For I am your guest— a traveller passing through, as my ancestors were before me. (Psalm 39:12bNLT)
Two phrases identify our place.
We are God’s guest for the earth is the Lord’s. As a guest, the owner may have said, feel free to use whatever you like, yet I take a circumspect attitude respecting the owners wishes. This is an attitude for life. Everything belongs to God. We are here as his guests, and need to be respectful of all he entrusted.
We are travellers passing through. Having become citizens of heaven we lost our say in our host culture. We travel through, maybe critiquing, but ceasing to demand saying, ‘This is the way it should be.’ That is not the place of a traveller.
We find ourselves in the weak place. We cannot appeal to our rights for the guest and the traveller are there at the discretion of others. The first part of the verse takes renewed significance.
Hear my prayer, O Lord! Listen to my cries for help! Don’t ignore my tears. (Psalm 39:12aNLT)
God has become our only recourse, and it is to him that we cry out as ‘the poor in spirit’. So, having nothing, we end up having the power of God available to us and are blessed with the kingdom of heaven.
If God is so great, how come he made me like this? There are many who look at themselves and see only imperfections and a choice between a helpless God, or a God who doesn’t care.
God speaks to this in Isaiah 44:2.
This is what the Lord says – he who made you, who formed you in the womb, and who will help you:
The Lord affirms that it really is He who formed us. He does not pick up where nature leaves off. Everyone has been formed with care and purpose.
We forget that those who seem ‘perfect’ have an inner wealth that tends towards independence.
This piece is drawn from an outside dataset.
N Si Si N N N Si Si N N N Si Si N N Si Si N N N Si Si N N N Si Si N N Si Si N N N Si Ru Si Ru Ru Si Ru Ru Si Ru Ru Si Ru Ru Si Ru Ru Si Ru Ru Si Ru Ru Si Ru Ru Si Ru Ru Si Ru Ru Si Ru Ru Si Ru Ru Si Ru Ru Si Ru Ru Si Ru Ru Si Ru Ru Si Ru Ru Si Ru Ru Si Ru Ru Si Ru Ru Si Ru Ru Si Ru Ru Si Ru Ru Si Ru Ru Si Ru Ru Si Ru Ru Si Ru Ru Si Ru Ru Si Ru Ru Si Ru Ru Si Ru Ru Si Ru", "substrate_atoms": 168, "positions_from_the_learned_potential_A": [[-7.98, 7.37, 6.95], [-3.63, 11.39, 6.78], [-6.53, 6.57, 6.89], [-5.08, 8.99, 7.08], [-3.63, 9.93, 7.48], [-3.63, 12.61, 7.85], [-5.08, 12.87, 8.8], [-3.63, 9.95, 9.24], [-5.08, 10.01, 10.18], [-5.08, 13.0, 10.54], [-6.53, 6.23, 10.98], [-5.08, 8.61, 11.2], [-5.08, 11.4, 11.2], [-3.63, 7.81, 11.69], [-5.08, 11.18, 12.93], [-6.53, 7.6, 13.41], [-3.63, 10.37, 13.43], [-5.08, 12.77, 13.63], [-6.53, 6.0, 14.08], [-3.63, 8.97, 14.45], [-5.08, 9.0, 15.4], [-6.53, 6.19, 15.8], [-5.08, 13.82, 16.75], [-5.08, 9.19, 17.12], [-3.63, 10.03, 17.57], [-5.08, 12.42, 17.77], [-5.08, 7.6, 17.79], [-3.63, 11.61, 18.27], [-7.98, 7.38, 19.51], [-3.63, 11.41, 19.98], [-6.53, 6.58, 20.03], [-5.08, 8.97, 20.2], [-3.63, 9.81, 20.62], [-3.62, 12.77, 21.04], [-5.09, 12.77, 21.98], [-3.63, 10.02, 22.34], [-5.07, 10.01, 23.31], [-5.06, 12.86, 23.7], [-6.53, 6.13, 24.06], [-5.06, 8.53, 24.18], [-5.05, 11.31, 24.49], [-3.61, 7.87, 24.85], [-5.08, 7.37, 6.95], [-3.63, 3.79, 6.78], [-3.63, 6.57, 6.89], [-2.18, 8.99, 7.08], [-0.73, 9.93, 7.48], [-3.63, 5.01, 7.85], [-5.08, 5.27, 8.8], [-0.73, 9.95, 9.24], [-2.18, 10.01, 10.18], [-5.08, 5.4, 10.54], [-3.63, 6.23, 10.98], [-2.18, 8.61, 11.2], [-2.18, 11.4, 11.2], [-0.73, 7.81, 11.69], [-2.18, 11.18, 12.93], [-3.63, 7.6, 13.41], [-0.73, 10.37, 13.43], [-5.08, 5.17, 13.63], [-3.63, 6.0, 14.08], [-0.73, 8.97, 14.45], [-2.18, 9.0, 15.4], [-3.63, 6.19, 15.8], [-5.08, 6.22, 16.75], [-2.18, 9.19, 17.12], [-0.73, 10.03, 17.57], [-5.08, 4.82, 17.77], [-2.18, 7.6, 17.79], [-3.63, 4.01, 18.27], [-5.08, 7.38, 19.51], [-3.62, 3.8, 19.98], [-3.63, 6.58, 20.02], [-2.17, 8.97, 20.21], [-0.71, 9.8, 20.64], [-3.62, 5.17, 21.04], [-5.06, 5.19, 21.98], [-0.68, 9.98, 22.36], [-2.16, 10.05, 23.23], [-5.07, 5.29, 23.72], [-3.62, 6.15, 24.23], [-2.17, 8.66, 24.27], [-2.16, 11.32, 24.34], [-0.77, 7.78, 24.89], [0.72, 7.37, 6.95], [-6.53, 11.39, 6.78], [2.18, 6.57, 6.89], [-7.98, 8.99, 7.08], [-6.53, 9.93, 7.48], [-6.53, 12.61, 7.85], [0.73, 5.27, 8.8], [-6.53, 9.95, 9.24], [0.73, 2.41, 10.18], [0.72, 5.4, 10.54], [2.18, 6.23, 10.98], [-7.98, 8.61, 11.2], [0.73, 3.8, 11.2], [-6.53, 7.81, 11.69], [0.73, 3.58, 12.93], [2.18, 7.6, 13.41], [-6.53, 10.37, 13.43], [0.73, 5.17, 13.63], [2.18, 6.0, 14.08], [-6.53, 8.97, 14.45], [-7.98, 9.0, 15.4], [2.18, 6.19, 15.8], [0.73, 6.22, 16.75], [-7.98, 9.19, 17.12], [-6.53, 10.03, 17.57], [0.73, 4.82, 17.77], [-7.98, 7.6, 17.79], [-6.53, 11.61, 18.27], [0.73, 7.38, 19.51], [-6.53, 11.39, 19.98], [2.18, 6.58, 20.0], [-7.98, 8.96, 20.22], [-6.53, 9.8, 20.65], [-6.53, 12.77, 21.01], [0.71, 5.25, 21.93], [-6.53, 10.0, 22.38], [0.73, 2.46, 23.33], [0.68, 5.31, 23.63], [2.16, 6.05, 24.2], [-7.98, 8.54, 24.22], [0.74, 3.79, 24.34], [-6.5, 7.72, 24.67], [-2.18, 7.37, 6.95], [-0.72, 3.79, 6.78], [-0.73, 6.57, 6.89], [0.73, 8.99, 7.08], [-0.73, 2.33, 7.48], [-0.73, 5.01, 7.85], [-2.18, 5.27, 8.8], [-0.73, 2.35, 9.24], [-2.18, 2.41, 10.18], [-2.18, 5.4, 10.54], [-0.73, 6.23, 10.98], [0.73, 8.61, 11.2], [-2.18, 3.8, 11.2], [2.18, 7.81, 11.69], [-2.18, 3.58, 12.93], [-0.73, 7.6, 13.41], [-0.73, 2.78, 13.43], [-2.18, 5.17, 13.63], [-0.73, 6.0, 14.08], [-0.73, 1.38, 14.45], [0.73, 9.0, 15.4], [-0.73, 6.19, 15.8], [-2.18, 6.22, 16.75], [0.73, 9.19, 17.12], [-0.73, 2.43, 17.57], [-2.18, 4.82, 17.77], [0.73, 7.6, 17.79], [-0.73, 4.01, 18.27], [-2.18, 7.38, 19.51], [-0.73, 3.8, 19.99], [-0.73, 6.58, 20.0], [0.74, 8.96, 20.2], [-0.73, 2.21, 20.67], [-0.75, 5.18, 21.02], [-2.18, 5.19, 22.02], [-0.73, 2.4, 22.4], [-2.17, 2.41, 23.39], [-2.19, 5.25, 23.78], [-0.74, 6.15, 24.21], [0.73, 8.48, 24.27], [-2.21, 3.71, 24.51], [2.19, 7.67, 24.74], [-0.09, 7.4, 39.3], [2.24, 6.51, 39.19], [-1.9, 5.9, 38.6], [0.73, 4.91, 38.08], [0.31, 7.23, 37.07], [-5.65, 13.81, 36.95], [-1.12, 5.6, 36.05], [1.65, 4.57, 35.82], [1.28, 6.88, 34.95], [-4.9, 13.53, 34.38], [-0.87, 5.49, 33.57], [1.42, 4.65, 33.37], [0.52, 7.13, 32.38], [-5.9, 13.9, 32.18], [-1.87, 5.85, 31.38], [0.66, 4.91, 30.68], [0.17, 7.2, 29.92], [-5.61, 13.74, 29.77], [-1.36, 5.66, 28.67], [-6.88, 12.09, 28.5], [1.28, 6.81, 27.71], [-4.94, 13.29, 27.24], [-0.52, 5.38, 26.54], [1.71, 4.51, 26.03], [-1.55, 3.6, 39.3], [0.79, 2.71, 39.19], [-0.45, 9.69, 38.6], [-0.72, 1.11, 38.08], [-1.14, 3.44, 37.07], [-7.1, 10.01, 36.95], [0.33, 9.4, 36.05], [0.2, 0.77, 35.82], [-0.17, 3.08, 34.95], [-6.35, 9.73, 34.38], [0.58, 9.29, 33.57], [-0.03, 0.86, 33.37], [-0.93, 3.34, 32.38], [-7.35, 10.1, 32.18], [-0.42, 9.65, 31.38], [-0.79, 1.11, 30.86], [-1.25, 3.55, 29.97], [-7.01, 9.98, 29.79], [0.42, 9.4, 28.85], [0.1, 0.79, 28.76], [-0.12, 3.13, 27.79], [-6.27, 9.93, 27.27], [-1.66, 1.47, 26.71], [-8.03, 8.22, 26.49], [-3.72, 13.09, 39.3], [-4.29, 4.61, 39.19], [-5.53, 11.59, 38.6], [-2.9, 10.61, 38.08], [-3.32, 12.93, 37.07], [-3.48, 4.31, 36.95], [-4.75, 11.3, 36.05], [-1.98, 10.26, 35.82], [-5.25, 4.98, 34.95], [-2.72, 4.03, 34.38], [-4.5, 11.19, 33.57], [-2.21, 10.35, 33.37], [-3.11, 12.83, 32.38], [-3.72, 4.4, 32.18], [-5.5, 11.55, 31.38], [-2.92, 10.6, 30.79], [-3.27, 12.94, 29.93], [-3.55, 4.28, 29.73], [-4.63, 11.21, 28.87], [-1.87, 10.16, 28.48], [-5.32, 4.83, 27.63], [-2.44, 3.76, 26.63], [-4.4, 11.12, 26.22], [-2.18, 10.24, 26.06], [-5.17, 9.29, 39.3], [-2.84, 8.41, 39.19], [-6.98, 7.79, 38.6], [-4.35, 6.81, 38.08], [-4.77, 9.13, 37.07], [-2.02, 8.11, 36.95], [-6.2, 7.5, 36.05], [-3.43, 6.47, 35.82], [-3.8, 8.78, 34.95], [-1.27, 7.83, 34.38], [-5.95, 7.39, 33.57], [-3.66, 6.55, 33.37], [-4.56, 9.03, 32.38], [-2.27, 8.2, 32.18], [-6.95, 7.75, 31.38], [-4.44, 6.81, 30.84], [-4.72, 9.03, 29.92], [-2.08, 8.13, 29.8], [-6.32, 7.52, 28.79], [-3.6, 6.52, 28.71], [-3.84, 8.76, 27.61], [-1.13, 7.95, 27.12], [-5.47, 7.08, 26.76], [-3.14, 6.26, 26.42]], "relaxed_positions_A": [[-7.98, 7.37, 6.95], [-3.63, 11.39, 6.78], [-6.53, 6.57, 6.89], [-5.08, 8.99, 7.08], [-3.63, 9.93, 7.48], [-3.63, 12.61, 7.85], [-5.08, 12.87, 8.8], [-3.63, 9.95, 9.24], [-5.08, 10.01, 10.18], [-5.08, 13.0, 10.54], [-6.53, 6.23, 10.98], [-5.08, 8.61, 11.2], [-5.08, 11.4, 11.2], [-3.63, 7.81, 11.69], [-5.08, 11.18, 12.93], [-6.53, 7.6, 13.41], [-3.63, 10.37, 13.43], [-5.08, 12.77, 13.63], [-6.53, 6.0, 14.08], [-3.63, 8.97, 14.45], [-5.08, 9.0, 15.4], [-6.53, 6.19, 15.8], [-5.08, 13.82, 16.75], [-5.08, 9.19, 17.12], [-3.63, 10.03, 17.57], [-5.08, 12.42, 17.77], [-5.08, 7.6, 17.79], [-3.63, 11.61, 18.27], [-7.98, 7.38, 19.51], [-3.62, 11.4, 19.98], [-6.53, 6.58, 20.01], [-5.07, 8.97, 20.19], [-3.62, 9.81, 20.63], [-3.61, 12.77, 21.04], [-5.09, 12.77, 21.98], [-3.61, 10.01, 22.34], [-5.05, 10.01, 23.31], [-5.05, 12.87, 23.71], [-6.53, 6.15, 24.06], [-5.04, 8.54, 24.2], [-5.0, 11.31, 24.46], [-3.59, 7.87, 24.91], [-5.08, 7.37, 6.95], [-3.63, 3.79, 6.78], [-3.63, 6.57, 6.89], [-2.18, 8.99, 7.08], [-0.73, 9.93, 7.48], [-3.63, 5.01, 7.85], [-5.08, 5.27, 8.8], [-0.73, 9.95, 9.24], [-2.18, 10.01, 10.18], [-5.08, 5.4, 10.54], [-3.63, 6.23, 10.98], [-2.18, 8.61, 11.2], [-2.18, 11.4, 11.2], [-0.73, 7.81, 11.69], [-2.18, 11.18, 12.93], [-3.63, 7.6, 13.41], [-0.73, 10.37, 13.43], [-5.08, 5.17, 13.63], [-3.63, 6.0, 14.08], [-0.73, 8.97, 14.45], [-2.18, 9.0, 15.4], [-3.63, 6.19, 15.8], [-5.08, 6.22, 16.75], [-2.18, 9.19, 17.12], [-0.73, 10.03, 17.57], [-5.08, 4.82, 17.77], [-2.18, 7.6, 17.79], [-3.63, 4.01, 18.27], [-5.08, 7.38, 19.51], [-3.62, 3.8, 19.98], [-3.62, 6.57, 20.01], [-2.16, 8.97, 20.19], [-0.7, 9.8, 20.65], [-3.62, 5.17, 21.04], [-5.06, 5.2, 21.98], [-0.67, 9.97, 22.37], [-2.15, 10.07, 23.26], [-5.05, 5.3, 23.73], [-3.6, 6.18, 24.23], [-2.17, 8.68, 24.31], [-2.13, 11.35, 24.35], [-0.77, 7.78, 24.91], [0.72, 7.37, 6.95], [-6.53, 11.39, 6.78], [2.18, 6.57, 6.89], [-7.98, 8.99, 7.08], [-6.53, 9.93, 7.48], [-6.53, 12.61, 7.85], [0.73, 5.27, 8.8], [-6.53, 9.95, 9.24], [0.73, 2.41, 10.18], [0.72, 5.4, 10.54], [2.18, 6.23, 10.98], [-7.98, 8.61, 11.2], [0.73, 3.8, 11.2], [-6.53, 7.81, 11.69], [0.73, 3.58, 12.93], [2.18, 7.6, 13.41], [-6.53, 10.37, 13.43], [0.73, 5.17, 13.63], [2.18, 6.0, 14.08], [-6.53, 8.97, 14.45], [-7.98, 9.0, 15.4], [2.18, 6.19, 15.8], [0.73, 6.22, 16.75], [-7.98, 9.19, 17.12], [-6.53, 10.03, 17.57], [0.73, 4.82, 17.77], [-7.98, 7.6, 17.79], [-6.53, 11.61, 18.27], [0.73, 7.38, 19.51], [-6.53, 11.39, 19.98], [2.18, 6.57, 20.0], [-7.98, 8.96, 20.22], [-6.52, 9.8, 20.66], [-6.53, 12.76, 21.01], [0.72, 5.23, 21.93], [-6.51, 10.02, 22.38], [0.76, 2.49, 23.36], [0.69, 5.34, 23.64], [2.18, 6.09, 24.19], [-7.94, 8.58, 24.27], [0.77, 3.83, 24.37], [-6.47, 7.73, 24.71], [-2.18, 7.37, 6.95], [-0.72, 3.79, 6.78], [-0.73, 6.57, 6.89], [0.73, 8.99, 7.08], [-0.73, 2.33, 7.48], [-0.73, 5.01, 7.85], [-2.18, 5.27, 8.8], [-0.73, 2.35, 9.24], [-2.18, 2.41, 10.18], [-2.18, 5.4, 10.54], [-0.73, 6.23, 10.98], [0.73, 8.61, 11.2], [-2.18, 3.8, 11.2], [2.18, 7.81, 11.69], [-2.18, 3.58, 12.93], [-0.73, 7.6, 13.41], [-0.73, 2.78, 13.43], [-2.18, 5.17, 13.63], [-0.73, 6.0, 14.08], [-0.73, 1.38, 14.45], [0.73, 9.0, 15.4], [-0.73, 6.19, 15.8], [-2.18, 6.22, 16.75], [0.73, 9.19, 17.12], [-0.73, 2.43, 17.57], [-2.18, 4.82, 17.77], [0.73, 7.6, 17.79], [-0.73, 4.01, 18.27], [-2.18, 7.38, 19.51], [-0.73, 3.79, 19.99], [-0.73, 6.57, 20.0], [0.75, 8.96, 20.21], [-0.72, 2.21, 20.68], [-0.74, 5.18, 21.02], [-2.18, 5.19, 22.01], [-0.71, 2.4, 22.41], [-2.15, 2.41, 23.39], [-2.17, 5.29, 23.76], [-0.73, 6.2, 24.13], [0.75, 8.5, 24.3], [-2.18, 3.73, 24.5], [2.23, 7.71, 24.75], [-0.21, 7.41, 39.38], [2.12, 6.52, 39.27], [-2.02, 5.91, 38.67], [0.61, 4.93, 38.16], [0.19, 7.25, 37.15], [-5.77, 13.83, 37.02], [-1.24, 5.62, 36.13], [1.53, 4.58, 35.89], [1.16, 6.89, 35.02], [-5.02, 13.55, 34.46], [-0.99, 5.5, 33.65], [1.3, 4.67, 33.45], [0.4, 7.15, 32.46], [-6.02, 13.91, 32.26], [-1.99, 5.87, 31.45], [0.55, 4.95, 30.76], [-0.03, 7.27, 30.05], [-5.61, 13.72, 29.87], [-1.48, 5.67, 28.77], [-7.0, 12.08, 28.66], [1.21, 6.79, 27.95], [-5.04, 13.27, 27.31], [-0.55, 5.43, 26.68], [1.59, 4.53, 26.17], [-1.67, 3.61, 39.38], [0.67, 2.73, 39.27], [-0.57, 9.71, 38.67], [-0.84, 1.13, 38.16], [-1.26, 3.45, 37.15], [-7.22, 10.03, 37.02], [0.21, 9.42, 36.13], [0.08, 0.78, 35.89], [-0.29, 3.09, 35.02], [-6.47, 9.75, 34.46], [0.46, 9.3, 33.65], [-0.15, 0.87, 33.45], [-1.05, 3.35, 32.46], [-7.47, 10.11, 32.26], [-0.54, 9.67, 31.45], [-0.94, 1.13, 30.92], [-1.37, 3.56, 30.04], [-7.11, 9.96, 29.87], [0.28, 9.42, 28.89], [0.04, 0.78, 28.86], [-0.26, 3.11, 27.87], [-6.37, 9.96, 27.34], [-1.75, 1.4, 26.78], [-8.13, 8.2, 26.59], [-3.84, 13.11, 39.38], [-4.41, 4.62, 39.27], [-5.65, 11.61, 38.67], [-3.02, 10.63, 38.16], [-3.44, 12.95, 37.15], [-3.59, 4.33, 37.02], [-4.87, 11.31, 36.13], [-2.1, 10.28, 35.89], [-5.37, 4.99, 35.02], [-2.84, 4.05, 34.46], [-4.62, 11.2, 33.65], [-2.33, 10.37, 33.45], [-3.23, 12.85, 32.46], [-3.84, 4.41, 32.26], [-5.62, 11.57, 31.45], [-3.06, 10.61, 30.86], [-3.31, 12.93, 29.99], [-3.68, 4.3, 29.82], [-4.72, 11.2, 28.91], [-2.0, 10.17, 28.54], [-5.45, 4.84, 27.7], [-2.43, 3.8, 26.57], [-4.47, 11.11, 26.21], [-2.24, 10.25, 26.13], [-5.29, 9.31, 39.38], [-2.96, 8.42, 39.27], [-7.1, 7.81, 38.67], [-4.47, 6.83, 38.16], [-4.89, 9.15, 37.15], [-2.14, 8.13, 37.02], [-6.32, 7.52, 36.13], [-3.55, 6.48, 35.89], [-3.92, 8.79, 35.02], [-1.39, 7.85, 34.46], [-6.07, 7.4, 33.65], [-3.78, 6.57, 33.45], [-4.68, 9.05, 32.46], [-2.39, 8.21, 32.26], [-7.07, 7.77, 31.45], [-4.54, 6.82, 30.92], [-4.82, 9.04, 29.98], [-2.25, 8.14, 29.84], [-6.36, 7.52, 28.86], [-3.77, 6.52, 28.72], [-3.93, 8.8, 27.62], [-1.12, 7.87, 27.18], [-5.51, 7.06, 26.8], [-3.16, 6.23, 26.47]], "largest_force_eV_per_A": 0.074}, "notes_on_the_results": {"warnings": ["The slab of Si₃N₄ carries a field, by which its levels are put 0.27 eV higher at the interface than in its middle. The values are less sure for that.", "Alone, the slab of Si₃N₄ has states deep in its gap, as a face that isn't fully reconstructed does. Its bare levels, the dipole and the work may therefore be far from a real surface's, and so may the line-up where the crystals hardly bond."]}, "run_times": ["structure search with the learned potential PET-MAD and D3 (264 atoms): 919 s on 16 vCPUs (AMD EPYC).", "r²SCAN+rVV10 potentials and edges of a bulk crystal in our DFT code (14 atoms): 7 s on 16 vCPUs (AMD EPYC).", "HSE06 band edges of a bulk crystal in our DFT code (14 atoms): 12 s on 16 vCPUs (AMD EPYC).", "r²SCAN+rVV10 relaxation of a slab in our DFT code, 3 runs (96 to 264 atoms): 151 to 660 s each on 16 vCPUs (AMD EPYC, Intel Xeon).", "r²SCAN+rVV10 single point of a slab in our DFT code (264 atoms): 288 s on 60 vCPUs (AMD EPYC).", "r²SCAN+rVV10 single point of a slab in our DFT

They are tempted to think that they don’t need God, or worse that God needs them.
It is no accident that the following statement is that the Lord will help us. If we think, I am made so poorly I need help, we miss the wonder of our creation. We were not made to be independent but to live in partnership with God. Only in unison with the Father are we complete – the poor in spirit who inherit the Kingdom.
do not be afraid, Jacob, my servant, Jeshurun, whom I have chosen.
Dancing with an invisible partner leaves us feeling exposed. When we appreciate our situation fear rises. This takes us from a naïve presumption to real faith where we trust God to fulfil His perfection in us. He chose us not as dispensable add-ons but ones who cost Him His son’s life! We are chosen in love, with patience and care.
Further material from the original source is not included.